● YOUR OBJECTIVE:
Find the line that contains "We ran PBE+U on V3NiCaO8"; then retype it and each line after it, exactly, through the final line of the data below.

● LISTED ENTRIES:
Computed values

GGA-PBEsol run on K2Li2HfSe4 (space group C2/m, #12) finished: lowest zone-center optical phonon frequency (negative if imaginary) = 55.09 cm^-1
DFT-LDA run on SnWS2Se2 (space group P-6m2, #187) finished: volume per atom = 20.4 Å3/atom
Computed values

We ran PBE+U on V3NiCaO8 in R-3m, rhombohedral and found that its largest spin moment on one atom is 1.770 μB.

We ran r2SCAN on Mn2PbRb3F9 in P4/mmm, tetragonal and found that its largest spin moment on one atom is 4.620 μB.

We ran PBE+U on Fe3V4NaO12 in R-3, rhombohedral and found that its largest spin moment on one atom is 3.710 μB.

● COMPLETED TASK:
We ran PBE+U on V3NiCaO8 in R-3m, rhombohedral and found that its largest spin moment on one atom is 1.770 μB.

We ran r2SCAN on Mn2PbRb3F9 in P4/mmm, tetragonal and found that its largest spin moment on one atom is 4.620 μB.

We ran PBE+U on Fe3V4NaO12 in R-3, rhombohedral and found that its largest spin moment on one atom is 3.710 μB.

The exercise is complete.